[DIRECTIONS]
Print the full listing below exactly, keeping every character as it stands.

[PROVIDED MATERIAL]
•••••

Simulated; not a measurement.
{"formula": "Ti3B4", "space_group": "Immm", "property": "electric field gradients and quadrupole couplings", "method": {"name": "r²SCAN", "program": "dft", "known_error": "In our tests on 74 crystals, 83 quadrupole couplings of various elements lay typically 10% from the measured ones, and within 25% four times in five, though small ones can be far off."}, "notes": ["The gradients are for atoms at rest. Vzz is the tensor's principal value of largest size. A coupling is the size of eQVzz/h, for the isotope's tabulated quadrupole moment Q (Stone, IAEA, INDC(NDS)-0833, 2021). A site's number counts its element's sites in the structure's order."], "caution": "Some of these results are doubtful; see the notes after them.", "structure": {"cell": {"a": 3.032, "b": 3.258, "c": 13.72}, "sites": [["Ti", "2a", 0, 0, 0], ["Ti", "4j", 0.5, 0, 0.1852], ["B", "4i", 0, 0, 0.4356], ["B", "4j", 0.5, 0, 0.3682]], "relaxed_in": "r²SCAN", "starting_structure": "a calculated one from the Materials Project"}, "values": {"sites": {"Ti1": {"Vzz_1e21_V_per_m2": 2.14, "asymmetry": 0.21, "isotope": "49Ti", "quadrupole_coupling_size_MHz": 12.8, "highest_NQR_line_MHz": 2.72}, "Ti2": {"Vzz_1e21_V_per_m2": 1.52, "asymmetry": 0.99, "isotope": "49Ti", "quadrupole_coupling_size_MHz": 9.09, "highest_NQR_line_MHz": 1.74}, "B1": {"Vzz_1e21_V_per_m2": 0.2, "asymmetry": 0.36, "Vzz_axis": "along b", "isotope": "11B", "quadrupole_coupling_size_MHz": 0.196, "highest_NQR_line_MHz": 0.1}, "B2": {"Vzz_1e21_V_per_m2": -0.15, "asymmetry": 0.14, "Vzz_axis": "along a", "isotope": "11B", "quadrupole_coupling_size_MHz": 0.145, "highest_NQR_line_MHz": 0.073}}}, "ground_state": {"method": "r²SCAN", "program": "dft", "energy_above_hull_meV_per_atom": 0, "magnetic_order": "none"}, "notes_on_the_results": {"notes": ["By Löwdin's projections, B1's p orbital along the axis of Vzz holds 0.94 electrons, and the two across it 0.87 each on average; B2's p orbital along the axis of Vzz holds 0.87 electrons, and the two across it 0.95 each on average. These counts move charge from anions to cations, so they compare only between sites with like neighbours, and to about 0.03 electron. So small an imbalance says little about the gradient.", "At Ti1 and Ti2, a coarser mesh of k-points may change the gradient by up to a quarter, or by 0.04 × 10²¹ V/m² where it is small.", "Where the asymmetry is near 1, Vzz's sign and axis say little."]}, "run_times": {"this_property": ["r²SCAN single point with electric field gradients, 2 runs (7 atoms): 4 s (3,087 k-points) and 8 s (5,760 k-points) on 16 vCPUs (AMD EPYC).", "r²SCAN single point (7 atoms, 1,280 k-points): 11 s on 4 vCPUs (AMD EPYC).", "Together these used 3.9 vCPU-minutes."]}}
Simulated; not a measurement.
{"formula": "Cs3In3(PO4)4", "space_group": "C2/c", "property": "band gap under pressure", "method": {"name": "r²SCAN, from cells of slightly less and more volume with the shape and atoms relaxed, at 0 K", "program": "dft", "known_error": "In our tests of r²SCAN on nine mostly stiff crystals without moments, the gap's dE/d ln V was on average 1.0 eV from the measured one and its dE/dP 7 meV per GPa, though a soft crystal's error per GPa can be many times that."}, "notes": ["The remaining notes are on the crystal's structure and ground state.", "The gap in r²SCAN is typically 20 to 30% too narrow, by our tests."], "values": {"gap_slope_with_pressure_meV_per_GPa": 84.5, "gap_slope_with_log_volume_eV": -4.9, "least_direct_gap_slope_with_log_volume_eV": -5.8, "hydrostatic_bulk_modulus_GPa": 58.0}, "structure": {"cell": {"a": 16.485, "b": 10.112, "c": 9.997, "beta": 91.5}, "sites": [["Cs", "4c", 0.25, 0.25, 0], ["Cs", "8f", 0.1134, 0.0561, 0.6855], ["In", "4e", 0, 0.5842, 0.25], ["In", "8f", 0.1465, 0.3187, 0.3312], ["P", "8f", 0.0108, 0.2855, 0.0613], ["P", "8f", 0.1993, 0.4153, 0.6447], ["O", "8f", 0.0293, 0.4174, 0.3857], ["O", "8f", 0.0379, 0.2927, 0.916], ["O", "8f", 0.0598, 0.185, 0.4263], ["O", "8f", 0.085, 0.2488, 0.1485], ["O", "8f", 0.1164, 0.3633, 0.6841], ["O", "8f", 0.208, 0.419, 0.4915], ["O", "8f", 0.2127, 0.4452, 0.2031], ["O", "8f", 0.2337, 0.1738, 0.2939]], "relaxed_in": "r²SCAN", "starting_structure": "a measured one from the Crystallography Open Database"}, "ground_state": {"method": "r²SCAN", "program": "dft", "energy_above_hull_meV_per_atom": 0, "band_gap_eV": 4.04, "magnetic_order": "none"}, "notes_on_the_results": {"notes": ["With 2% less and more volume (steps of 0.02 in ln V), and the shape and atoms relaxed, the pressure changes by +1.20 and −1.12 GPa, which is a bulk modulus of 58.0 GPa. Each 1% of volume changes a by 0.29%, b by 0.42% and c by 0.29%, and the angles too.", "The r²SCAN gap changes by +94 meV when squeezed and by −102 meV when stretched, so dE/d ln V is −4.90 eV and dE/dP is 84.5 meV per GPa.", "The least direct gap changes by +113 meV when squeezed and by −119 meV when stretched, so its dE/d ln V is −5.80 eV and its dE/dP is 100.1 meV per GPa."]}, "run_times": {"this_property": ["r²SCAN relaxation in a fixed cell, 9 runs (52 atoms, 48 k-points): from 46 s (4 steps) to 98 s (6 steps) on 16 vCPUs (Intel Xeon), summing to 11 min.", "r²SCAN single point with band energies, 3 runs (52 atoms, 18 k-points): from 25 s (bands at 32 k-points) to 43 s (bands at 45 k-points) on 16 vCPUs (Intel Xeon), summing to 1.8 min.", "Together these used 3.3 vCPU-hours."]}}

•••••

[REPLY]
Simulated; not a measurement.
{"formula": "Ti3B4", "space_group": "Immm", "property": "electric field gradients and quadrupole couplings", "method": {"name": "r²SCAN", "program": "dft", "known_error": "In our tests on 74 crystals, 83 quadrupole couplings of various elements lay typically 10% from the measured ones, and within 25% four times in five, though small ones can be far off."}, "notes": ["The gradients are for atoms at rest. Vzz is the tensor's principal value of largest size. A coupling is the size of eQVzz/h, for the isotope's tabulated quadrupole moment Q (Stone, IAEA, INDC(NDS)-0833, 2021). A site's number counts its element's sites in the structure's order."], "caution": "Some of these results are doubtful; see the notes after them.", "structure": {"cell": {"a": 3.032, "b": 3.258, "c": 13.72}, "sites": [["Ti", "2a", 0, 0, 0], ["Ti", "4j", 0.5, 0, 0.1852], ["B", "4i", 0, 0, 0.4356], ["B", "4j", 0.5, 0, 0.3682]], "relaxed_in": "r²SCAN", "starting_structure": "a calculated one from the Materials Project"}, "values": {"sites": {"Ti1": {"Vzz_1e21_V_per_m2": 2.14, "asymmetry": 0.21, "isotope": "49Ti", "quadrupole_coupling_size_MHz": 12.8, "highest_NQR_line_MHz": 2.72}, "Ti2": {"Vzz_1e21_V_per_m2": 1.52, "asymmetry": 0.99, "isotope": "49Ti", "quadrupole_coupling_size_MHz": 9.09, "highest_NQR_line_MHz": 1.74}, "B1": {"Vzz_1e21_V_per_m2": 0.2, "asymmetry": 0.36, "Vzz_axis": "along b", "isotope": "11B", "quadrupole_coupling_size_MHz": 0.196, "highest_NQR_line_MHz": 0.1}, "B2": {"Vzz_1e21_V_per_m2": -0.15, "asymmetry": 0.14, "Vzz_axis": "along a", "isotope": "11B", "quadrupole_coupling_size_MHz": 0.145, "highest_NQR_line_MHz": 0.073}}}, "ground_state": {"method": "r²SCAN", "program": "dft", "energy_above_hull_meV_per_atom": 0, "magnetic_order": "none"}, "notes_on_the_results": {"notes": ["By Löwdin's projections, B1's p orbital along the axis of Vzz holds 0.94 electrons, and the two across it 0.87 each on average; B2's p orbital along the axis of Vzz holds 0.87 electrons, and the two across it 0.95 each on average. These counts move charge from anions to cations, so they compare only between sites with like neighbours, and to about 0.03 electron. So small an imbalance says little about the gradient.", "At Ti1 and Ti2, a coarser mesh of k-points may change the gradient by up to a quarter, or by 0.04 × 10²¹ V/m² where it is small.", "Where the asymmetry is near 1, Vzz's sign and axis say little."]}, "run_times": {"this_property": ["r²SCAN single point with electric field gradients, 2 runs (7 atoms): 4 s (3,087 k-points) and 8 s (5,760 k-points) on 16 vCPUs (AMD EPYC).", "r²SCAN single point (7 atoms, 1,280 k-points): 11 s on 4 vCPUs (AMD EPYC).", "Together these used 3.9 vCPU-minutes."]}}
Simulated; not a measurement.
{"formula": "Cs3In3(PO4)4", "space_group": "C2/c", "property": "band gap under pressure", "method": {"name": "r²SCAN, from cells of slightly less and more volume with the shape and atoms relaxed, at 0 K", "program": "dft", "known_error": "In our tests of r²SCAN on nine mostly stiff crystals without moments, the gap's dE/d ln V was on average 1.0 eV from the measured one and its dE/dP 7 meV per GPa, though a soft crystal's error per GPa can be many times that."}, "notes": ["The remaining notes are on the crystal's structure and ground state.", "The gap in r²SCAN is typically 20 to 30% too narrow, by our tests."], "values": {"gap_slope_with_pressure_meV_per_GPa": 84.5, "gap_slope_with_log_volume_eV": -4.9, "least_direct_gap_slope_with_log_volume_eV": -5.8, "hydrostatic_bulk_modulus_GPa": 58.0}, "structure": {"cell": {"a": 16.485, "b": 10.112, "c": 9.997, "beta": 91.5}, "sites": [["Cs", "4c", 0.25, 0.25, 0], ["Cs", "8f", 0.1134, 0.0561, 0.6855], ["In", "4e", 0, 0.5842, 0.25], ["In", "8f", 0.1465, 0.3187, 0.3312], ["P", "8f", 0.0108, 0.2855, 0.0613], ["P", "8f", 0.1993, 0.4153, 0.6447], ["O", "8f", 0.0293, 0.4174, 0.3857], ["O", "8f", 0.0379, 0.2927, 0.916], ["O", "8f", 0.0598, 0.185, 0.4263], ["O", "8f", 0.085, 0.2488, 0.1485], ["O", "8f", 0.1164, 0.3633, 0.6841], ["O", "8f", 0.208, 0.419, 0.4915], ["O", "8f", 0.2127, 0.4452, 0.2031], ["O", "8f", 0.2337, 0.1738, 0.2939]], "relaxed_in": "r²SCAN", "starting_structure": "a measured one from the Crystallography Open Database"}, "ground_state": {"method": "r²SCAN", "program": "dft", "energy_above_hull_meV_per_atom": 0, "band_gap_eV": 4.04, "magnetic_order": "none"}, "notes_on_the_results": {"notes": ["With 2% less and more volume (steps of 0.02 in ln V), and the shape and atoms relaxed, the pressure changes by +1.20 and −1.12 GPa, which is a bulk modulus of 58.0 GPa. Each 1% of volume changes a by 0.29%, b by 0.42% and c by 0.29%, and the angles too.", "The r²SCAN gap changes by +94 meV when squeezed and by −102 meV when stretched, so dE/d ln V is −4.90 eV and dE/dP is 84.5 meV per GPa.", "The least direct gap changes by +113 meV when squeezed and by −119 meV when stretched, so its dE/d ln V is −5.80 eV and its dE/dP is 100.1 meV per GPa."]}, "run_times": {"this_property": ["r²SCAN relaxation in a fixed cell, 9 runs (52 atoms, 48 k-points): from 46 s (4 steps) to 98 s (6 steps) on 16 vCPUs (Intel Xeon), summing to 11 min.", "r²SCAN single point with band energies, 3 runs (52 atoms, 18 k-points): from 25 s (bands at 32 k-points) to 43 s (bands at 45 k-points) on 16 vCPUs (Intel Xeon), summing to 1.8 min.", "Together these used 3.3 vCPU-hours."]}}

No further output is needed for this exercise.